Regular rolls get an average roll of 10.5 with a flat histogram
Rolling with Advantage (rolling two d20 and taking the highest of them) gives a nice stairstep histogram with an average roll of 13.8
Rolling with multiple levels of Advantage (shown is rolling 5 and taking the highest) gives an exponential curve with an extremely high 17.15 average
Rolling Advantage, but each Advantage roll being rolled with Disadvantage (take the lower of the two). Four total rolls, each pair of two is the lowest, but taking the highest between those final two. Interesting fall off towards the edges, with an average of 9.86 just under a regular roll
Random Adjacent face is a method I was curious about where upon doing a roll, taking a random of any of the faces adjacent to the face rolled. For a d20, there would be 4 eligible faces and would pick a random one. I also did highest and lowest adjacent faces. For random, the average was 15.14
Taking the average of two dice, instead of Advantage or Disadvantage gives a very similar average outcome, but a very different distribution.
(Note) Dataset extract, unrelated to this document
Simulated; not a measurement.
{"formula": "ScAlCO", "space_group": "P6_3mc", "property": "point defect", "of": {"defect": "Al on Sc's site"}, "method": {"name": "r²SCAN supercell at one k-point, searched from several starting structures in PBEsol, corrected for its size, and set against HSE06's band edges", "program": "VASP 6.6.1, with our DFT code for the band edges and the permittivity, and pydefect 0.10.1 for the correction"}, "notes": ["Charges from +2 to −2 were calculated, in a supercell of 72 atoms whose images lie 9.7 Å apart. There, at one mean-value k-point, away from Γ, VASP relaxed 15 defect structures with PBEsol, and then, with r²SCAN, the best at each charge that the defect held. A relaxation stops, often at its first step in the second functional, once it is predicted to gain under 4 meV more in the first or 8 meV in the second, and that gain is counted. One that runs out of steps may have up to 50 meV left. The size correction (after Kumagai and Oba) uses a static permittivity of 13 to 22 by axis.", "O₂ is taken as no richer than at 1000 K and 1 bar, and all else is at 0 K.", "An electron that might trap itself beside it wasn't sought. Only the nearest neighbours are listed, so longer bonds may be left out.", "The remaining notes are on the crystal's structure and ground state.", "The gap in r²SCAN is typically 20 to 30% too narrow, by our tests."], "values": {"host_band_gap_eV": 2.17, "stable_charges": [0], "transition_levels": [], "formation_energy_with_fermi_level_at_valence_band_top_eV": {"0": 0.64}, "formation_energy_with_fermi_level_in_mid_gap_eV": 0.64, "growth_for_these_energies": {"favours_the_defect": "most", "chemical_potentials_from_elements_at_0_K_eV": {"Al": -0.08, "Sc": -1.67}, "in_equilibrium_with": ["solid ScAl₃C₃ from the Materials Project", "solid Al₂O₃ from the Materials Project"]}, "opposite_growth": {"chemical_potentials_from_elements_at_0_K_eV": {"Al": -0.26, "Sc": -1.13}, "in_equilibrium_with": ["solid Sc₂CO from our own calculations"], "adds_to_formation_energy_eV": 0.72}}, "structure": {"cell": {"a": 3.245, "c": 10.177}, "sites": [["Sc", "2b", "1/3", "2/3", 0], ["Al", "2a", 0, 0, 0.2167], ["C", "2b", "1/3", "2/3", 0.6381], ["O", "2a", 0, 0, 0.3932]], "relaxed_in": "r²SCAN", "starting_structure": "a calculated one from the Materials Project"}, "ground_state": {"method": "r²SCAN", "program": "our DFT code", "energy_above_hull_meV_per_atom": 0, "magnetic_order": "none"}, "notes_on_the_results": {"notes": ["Aligned by the mean electrostatic potential, HSE06's valence-band top lies 0.36 eV below r²SCAN's, and its conduction-band bottom 0.29 eV above r²SCAN's, whose gap is 1.52 eV with the supercell's settings. Unless it is said below, a deep level stays put while those edges move, so its depth changes by that edge's shift.", "The defect is neutral at every Fermi level, with no level in the gap.", "At a charge of 0, it has 3 O at 1.99 Å and 3 C at 2.32 Å, where Sc had 3 O at 2.17 Å and 3 C at 2.34 Å."], "on_the_method": {"known_error": "This sort of defect wasn't checked systematically, but donors' levels deeper than 0.1 eV were 0.4 eV from measured ones on average, and anion vacancies' 0.6 eV; formation energies were 0.5 eV off for Schottky and Frenkel pairs, nearly all in halides, and a like calculation of neutral oxygen vacancies was 0.8 eV off."}}, "run_times": {"this_property": ["Our DFT code, r²SCAN single point (8 atoms, 147 k-points): 4 s on 4 vCPUs (Intel Xeon 6975P-C).", "Our DFT code, HSE06 single point with band energies (8 atoms, 147 k-points, bands at 2 k-points): 23 s on 16 vCPUs (AMD EPYC).", "Our DFT code, r²SCAN single point with band energies (8 atoms, 243 k-points, bands at 4 k-points): 5 s on 4 vCPUs (AMD EPYC).", "Our DFT code, r²SCAN DFPT Γ-point phonons, permittivity and Born charges with their ground state (8 atoms, 243 k-points, 576-point k-mesh for the density and further k-points of its own for the field's response): 21 s on 16 vCPUs (AMD EPYC).", "pydefect, finite-size charge corrections, 13 runs: 2 to 4 s each on 4 vCPUs (AMD EPYC), summing to 38 s.", "Its runs, timed or not, include those on the perfect crystal, and any on an element, but not those behind its hull of competing phases."]}}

Rolling with Emphasis is something I heard from Brennan Lee Mulligan of Dimension 20 fame. You roll two dice and take whichever die is further from 10. Basically forces the distributions to the extremes. The average roll is still about 10.5 though. Gotta watch out just looking at averages.
Finally, I did a quick list of the probabilities of rolling a single, two, or three dice and getting all of them to be at or above a specific number.
In conclusion, I found this to be a very interesting and quick endeavor to mess around with simulating this many dice rolls and doing it in a functional pythonic way was very fun. I think my favorite version of rolls has to be versions of the adjacent face. I've never seen anyone do it, it's not very balanced, but it's pretty interesting. I think about it in terms of someone wanting to cheat, but not be too obvious about it. They won't just pick an arbitrarily large number, but would take the highest number that they could easily fudge that they rolled.